As for technique, he is a maverick. While 90% of Chablis is machine-harvested, he harvests everything by hand, a paramount factor in the quality of his wines. While most cellars use a pneumatic press, he uses a vertical one because he likes the initial blast of oxygen for the wines in hopes of preventing pre-mox later, a way of thinking also espoused by Jean-Marc Roulot.
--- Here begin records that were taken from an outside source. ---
Each slab has the added oxide between SiO2 below and HfO2 above. Learned potentials melted, quenched and relaxed it. DFT then relaxed only its middle, for up to 12 steps.

A slab (Hf24O112P6Si24Tl2), relaxed in r2SCAN:
168
Lattice="10.5 0 0 0 10.5 0 0 0 30" pbc="T T F"
O 2.996 5.014 5.011
O 5.366 3.873 5.412
O 5.246 6.572 5.352
Si 4.455 5.193 5.714
O 7.318 8.254 5.947
O 0.257 4.085 5.976
Si 1.819 4.564 6.079
O 7.016 1.911 6.151
O 10.146 8.079 6.301
Si 5.887 7.631 6.437
O 3.101 0.407 6.532
O 2.465 3.141 6.6
Si 5.922 2.995 6.672
O 1.563 6.036 6.742
O 4.772 8.794 6.69
Si 8.675 8.676 6.784
O 8.685 10.321 6.833
O 2.119 8.527 7.118
Si 8.118 1.306 7.185
Si 0.922 7.451 7.181
Si 3.167 1.871 7.28
O 9.255 2.443 7.296
Si 3.418 9.474 7.265
O 4.739 2.2 7.428
Si 10.026 3.853 7.429
O 4.248 5.209 7.372
O 6.521 4.073 7.763
O 9.201 5.213 7.829
O 6.17 6.789 7.81
O 8.483 7.932 8.21
Si 5.619 5.339 8.282
O 7.323 1.287 8.599
O 0.644 3.569 8.583
O 2.486 1.594 8.736
Si 9.276 6.598 8.728
O 0.328 7.123 8.675
O 3.622 9.763 8.868
Si 2.943 0.41 9.748
O 5.238 5.014 9.809
Si 7.717 1.464 10.13
Si 1.219 3.815 10.109
O 8.6 6.428 10.186
O 2.768 4.351 10.26
O 8.97 0.52 10.525
O 8.054 2.985 10.575
O 1.661 10.493 10.645
O 4.04 0.96 10.758
O 0.394 5.01 10.851
O 0.937 2.484 10.999
Si 4.208 4.578 11.01
O 6.517 0.962 11.069
Si 8.488 7.22 11.604
O 9.163 8.679 11.552
Si 1.221 1.09 11.778
O 4.411 3.219 11.906
Si 9.117 10.228 11.937
Si 7.941 3.502 12.123
O 6.975 4.763 12.109
O 4.578 5.776 12.094
O 6.94 7.273 12.14
Si 4.013 1.663 12.204
Si 10.348 5.106 12.368
O 10.477 0.391 12.564
O 9.462 6.423 12.617
Si 6.666 0.994 12.692
O 9.408 3.835 12.666
Si 6.094 5.974 12.685
O 2.497 1.398 12.772
O 7.844 10.391 12.978
O 7.32 2.402 13.116
O 5.121 0.954 13.182
O 1.077 5.106 13.441
O 6.109 5.918 14.299
O 0.763 3.034 14.843
P 0.894 4.492 14.894
O 9.993 5.234 15.283
Tl 1.086 0.582 15.508
O 1.982 5.082 15.76
P 6.332 6.019 15.864
Tl 8.482 9.07 15.953
O 7.628 5.022 16.091
O 6.691 7.395 16.257
O 7.305 0.949 16.49
O 5.116 5.385 16.481
O 3.268 1.006 16.624
P 9.13 5.058 16.617
O 1.876 9.084 16.838
O 9.547 3.733 17.196
Hf 3.236 4.968 17.425
O 4.499 3.112 17.478
O 9.38 6.281 17.467
O 3.102 6.966 17.453
P 3.365 2.046 17.653
O 2.135 3.046 17.689
P 6.972 0.611 17.893
P 2.375 8.215 17.911
O 5.69 10.244 18.039
O 8.11 10.249 18.555
O 6.689 1.809 18.905
Hf 0.251 3.131 18.92
O 1.318 5.116 18.896
O 1.227 7.865 18.916
O 1.138 1.127 19.016
O 3.285 8.848 19.04
O 3.702 1.565 19.142
O 3.815 4.832 19.334
O 6.516 4.797 19.4
O 9.327 1.729 19.484
Hf 10.21 6.467 19.493
O 9.387 8.369 19.54
Hf 10.12 10.357 19.546
Hf 5.224 3.35 19.635
O 9.427 4.63 19.641
Hf 5.104 9.522 19.8
O 6.165 7.92 19.982
O 1.279 3.123 20.682
Hf 2.34 1.319 20.761
Hf 7.738 1.503 20.838
Hf 2.423 4.928 20.802
Hf 7.814 8.515 20.828
Hf 7.816 4.674 20.86
Hf 2.212 8.235 20.923
O 1.144 10.03 20.928
O 6.521 10.301 20.941
O 0.989 6.575 21.095
O 6.427 3.006 21.189
O 8.643 6.599 21.205
O 3.731 3.145 21.272
O 3.539 6.718 21.308
O 3.699 10.104 21.262
O 9.013 10.268 21.288
O 8.915 3.08 21.472
O 2.487 1.402 22.977
O 7.738 1.403 22.966
O 2.488 4.881 22.976
O 7.739 4.88 22.968
O 2.5 8.391 22.972
O 7.751 8.391 22.963
O 5.016 1.393 23.172
O 10.268 1.393 23.173
O 5.017 4.886 23.172
O 10.268 4.886 23.173
O 5.027 8.39 23.16
O 10.279 8.389 23.163
Hf 9.164 6.637 23.45
Hf 9.164 10.14 23.448
Hf 3.9 3.14 23.463
Hf 9.151 3.139 23.456
Hf 3.912 6.639 23.454
Hf 3.911 10.14 23.456
Hf 6.501 8.389 24.548
Hf 1.242 1.391 24.564
Hf 6.495 1.392 24.555
Hf 1.243 4.886 24.563
Hf 6.495 4.886 24.556
Hf 1.249 8.388 24.557
O 2.538 3.142 24.945
O 7.788 3.141 24.936
O 2.546 6.638 24.927
O 7.796 6.638 24.918
O 2.545 10.142 24.928
O 7.796 10.143 24.917
O 0.094 3.139 24.986
O 5.346 3.141 24.985
O 0.105 6.642 24.98
O 5.356 6.644 24.976
O 0.104 10.136 24.979
O 5.357 10.137 24.978

A slab (Hf24O112P6Si24Tl2), relaxed in r2SCAN:
168
Lattice="10.5 0 0 0 10.5 0 0 0 30" pbc="T T F"
O 10.183 8.895 5.205
O 0.717 1.18 5.428
O 9.416 6.224 5.476
O 10.373 3.712 5.554
O 7.665 4.291 5.826
O 4.187 0.811 5.923
Si 0.645 10.102 5.9
O 5.076 3.48 5.968
Si 9.2 7.764 5.971
O 7.568 8.087 6.025
O 2.51 2.918 6.105
Si 9.216 4.729 6.13
O 2.205 9.547 6.056
Si 0.905 2.618 6.231
O 4.89 8.663 6.378
Si 3.995 2.358 6.497
O 5.842 6.102 6.535
Si 6.223 4.49 6.574
Si 3.746 9.859 6.597
Si 6.169 7.696 6.834
O 10.27 10.38 7.234
O 9.73 7.758 7.506
O 9.373 4.705 7.76
O 0.59 2.769 7.851
O 4.166 2.169 8.117
O 6.368 3.982 8.102
Si 9.988 9.17 8.247
O 3.679 10.112 8.217
O 6.127 0.39 8.399
O 6.428 7.874 8.457
Si 10.389 3.931 8.773
Si 4.596 0.791 8.88
O 0.977 9.071 8.868
O 8.571 9.499 8.924
Si 7.464 0.108 9.294
O 8.224 1.529 9.255
Si 6.541 4.626 9.548
O 0.987 4.851 9.534
O 5.238 5.628 9.715
O 7.59 5.894 9.741
Si 6.295 6.918 9.755
O 2.174 7.033 10.041
O 9.585 3.421 10.107
Si 1.554 8.513 10.23
O 4.463 1.021 10.47
Si 8.296 2.547 10.495
O 6.938 3.454 10.58
Si 1.622 5.696 10.761
O 7.066 10.25 10.815
O 2.738 9.329 10.949
O 5.993 7.713 11.101
O 0.215 8.567 11.169
O 2.798 4.849 11.466
O 8.368 1.719 11.899
O 0.675 6.222 11.997
Si 4.489 1.337 12.079
Si 7.356 0.458 12.246
O 4.298 2.946 12.264
Si 3.032 9.254 12.55
Si 3.92 4.499 12.567
O 5.037 5.702 12.637
Si 5.521 7.281 12.602
Si 0.362 7.739 12.563
O 5.916 0.98 12.738
O 3.405 0.336 12.835
O 4.278 8.28 12.951
Tl 0.482 2.875 13.181
O 1.701 8.515 13.231
O 7.995 9.934 13.294
O 9.514 7.808 13.423
O 6.804 7.552 13.552
Si 8.109 8.46 13.998
O 3.258 4.479 14.064
O 0.386 5.058 14.438
O 7.153 2.6 14.921
O 4.309 2.532 15.254
O 1.827 2.843 15.306
P 3.156 3.547 15.336
O 9.616 2.262 15.543
O 8.624 4.592 15.462
O 8.181 8.571 15.587
P 10.136 5.16 15.713
P 8.333 3.038 15.751
Tl 2.506 6.939 16.005
O 10.008 6.604 16.17
O 1.44 0.657 16.45
O 3.277 4.447 16.54
Hf 5.768 2.27 16.611
O 6.168 0.174 16.798
O 0.137 4.364 16.908
O 0.493 9.007 17.082
Hf 0.634 2.405 17.177
O 7.846 2.957 17.219
O 3.02 9.263 17.22
O 5.673 4.136 17.331
Hf 9.147 8.038 17.277
P 1.652 9.967 17.361
P 6.385 9.782 18.014
O 5.706 8.403 18.102
O 7.936 9.645 18.228
O 4.709 2.104 18.274
O 8.109 6.547 18.272
O 2.087 2.845 18.455
O 2.263 5.676 18.513
O 9.924 1.737 18.622
Hf 3.833 4.231 18.655
Hf 7.15 4.662 18.675
O 1.801 0.011 18.826
O 5.399 5.639 19.174
O 9.913 8.152 19.235
O 5.681 10.45 19.221
Hf 3.625 9.365 19.333
O 9.121 4.461 19.48
O 2.211 7.862 19.644
O 6.96 3.037 19.873
P 2.137 6.358 19.908
Hf 9.192 6.471 20.142
Hf 1.932 1.81 20.24
Hf 5.43 1.784 20.208
Hf 9.037 9.77 20.195
Hf 9.217 2.583 20.299
Hf 6.018 7.25 20.256
O 3.826 3.04 20.383
O 0.719 6.004 20.532
O 3.327 5.658 20.608
O 7.75 8.235 20.586
O 4.483 8.321 20.642
O 3.672 0.449 20.651
O 7.7 0.656 20.689
O 0.203 0.317 20.782
O 0.532 3.037 20.82
O 7.366 5.681 20.75
O 2.164 1.681 22.371
O 5.663 1.678 22.371
O 9.169 1.683 22.373
O 2.162 6.93 22.369
O 5.666 6.927 22.367
O 9.174 6.933 22.37
O 2.16 4.403 22.568
O 5.662 4.401 22.564
O 9.164 4.403 22.564
O 2.165 9.653 22.571
O 5.663 9.651 22.565
O 9.166 9.653 22.57
Hf 3.911 5.515 22.85
Hf 0.415 0.269 22.857
Hf 3.913 0.267 22.856
Hf 7.413 0.265 22.856
Hf 0.412 5.52 22.854
Hf 7.412 5.515 22.852
Hf 2.159 2.93 23.956
Hf 5.66 2.929 23.956
Hf 9.163 2.932 23.956
Hf 2.164 8.179 23.956
Hf 5.663 8.177 23.954
Hf 9.166 8.181 23.958
O 0.413 1.639 24.329
O 3.912 1.634 24.329
O 7.409 1.634 24.327
O 0.413 6.887 24.33
O 3.915 6.882 24.323
O 7.414 6.884 24.323
O 0.409 4.081 24.383
O 3.912 4.075 24.377
O 7.412 4.076 24.379
O 0.415 9.329 24.386
O 3.915 9.324 24.381
O 7.412 9.325 24.382

A slab (Hf24O112P6Si24Tl2), relaxed in r2SCAN:
168
Lattice="10.5 0 0 0 10.5 0 0 0 30" pbc="T T F"
O 1.71 0.561 5.186
O 2.025 3.406 5.314
O 8.828 3.955 5.625
O 2.77 6.049 5.576
O 9.518 6.581 5.566
O 4.935 7.755 5.689
O 2.35 8.626 5.694
O 10.242 9.147 5.66
Si 1.447 2 5.907
O 10.325 1.927 6.03
Si 1.227 9.735 6.029
O 7.623 1.511 6.135
Si 3.375 7.465 6.144
O 7.717 8.217 6.24
Si 2.111 4.739 6.29
Si 9.323 7.994 6.348
Si 8.882 2.516 6.402
Si 9.522 5.212 6.409
Si 6.15 8.318 6.66
O 0.576 4.932 6.788
O 5.924 9.937 6.753
Si 6.875 0.625 7.301
O 2.175 1.933 7.364
O 3.033 4.495 7.585
O 1.116 10.161 7.619
O 8.635 5.38 7.776
O 3.365 7.484 7.77
O 9.944 7.774 7.854
O 8.842 2.826 8
O 5.944 7.46 8.04
O 8.086 10.448 8.146
O 5.98 1.523 8.293
Si 1.67 0.915 8.517
Si 8.258 4.146 8.751
Si 4.543 7.228 8.859
O 6.67 3.954 8.975
Si 3.362 4.459 9.142
Si 5.756 2.684 9.39
O 4.236 3.138 9.389
Si 10.251 8.098 9.389
O 2.824 0.328 9.489
O 0.74 1.849 9.48
O 4.243 5.774 9.529
O 9.768 9.588 9.818
Si 8.333 10.299 9.813
O 4.477 8.379 9.941
O 2.009 4.228 10.021
O 1.275 8.029 9.961
O 9.081 4.341 10.098
O 9.429 7.038 10.299
O 8.392 1.209 10.625
Si 1.383 2.838 10.617
O 7.341 9.407 10.809
O 6.08 2.246 10.917
Si 2.83 0.465 11.134
O 2.567 2.037 11.371
Si 1.51 8.459 11.531
Si 4.306 8.62 11.514
Si 9.439 4.066 11.637
Si 7.448 1.968 11.728
O 0.274 3.178 11.72
O 1.575 10.07 11.686
O 4.177 10.236 11.669
Si 9.538 6.949 11.917
O 2.948 7.884 12.024
O 5.59 7.979 12.218
Si 7.071 8.61 12.231
O 8.168 3.309 12.252
O 9.74 5.438 12.408
O 0.302 7.843 12.416
O 8.141 7.455 12.494
O 7.103 1.235 13.115
Tl 3.635 4.021 13.521
O 7.054 9.425 13.631
O 3.442 1.633 13.723
P 7.617 0.246 14.228
O 9.126 0.167 14.239
P 3.113 1.511 15.192
O 1.798 0.632 15.336
O 6.97 0.557 15.531
Tl 1.974 7.393 15.607
O 2.836 2.952 15.728
Hf 10.492 0.118 15.939
O 4.244 0.888 15.985
O 9.858 8.598 16.081
O 9.643 1.909 16.156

While most vintners make one blended cuvée from mixed sites for their villages wine, Patrick obsessively crafts no fewer than EIGHT different villages-level wines, each giving a distinctive expression of terroir. In our tastings together, he touts them as the qualitative peers of his 1er Cru’s, and with good reason—they are extraordinary. To make wines this way, Patrick has become a walking encyclopedia of the terroir of the area. On our recent visit to his winery, Patrick explained that Chablis is made up of rolling hillsides and valleys. The tops of the plateaus are generally Petit Chablis, north-facing vineyards are generally village-level Chablis and south-facing vineyards are 1er Cru; the Grand Cru hill has direct west/south-west exposure. The vineyards on the left bank of the Serein River generally have more clay and produce richer wines; here you find the villages of Courgis, Chichée, and 1er Cru vineyards: Forêts, Butteaux, and Vaillons. The vineyards on the right bank have much less clay top soil and more limestone – this is where you find the Grand Cru, also the villages of Fleys and Fyé and the 1er Cru, Montée de Tonnerre, and Fourchaume. The right-bank wines are characterized by an intense minerality and more lean fruit in comparison to those from the left bank.
In the cellar, fermentations are spontaneous and go at their own pace. The village level "Terroir" series wines are fermented and aged mostly in old stainless steel tanks that are not temperature controlled. Premier Cru and Grand Cru wines are fermented and aged in used barrels for ten months. The barrels are always from high-acid years, currently 2002, 2004, 2007, 2008, and 2010. Patrick explains that the first year that the barrel is used, there is not only an exhange of oak to the wine, but also of the wine to the barrel. So he avoids barrels that were first used in a warm vintage, thereby avoiding tropical notes from the barrels to his wine. All wines go through malo naturally. In some years, fermentations finish after two and a half weeks and in others, they last three months. The village level wines are bottled in the spring and 1er Cru and Grand Cru wines are bottled in July. All wines are bottled with a very gentle clay filtration.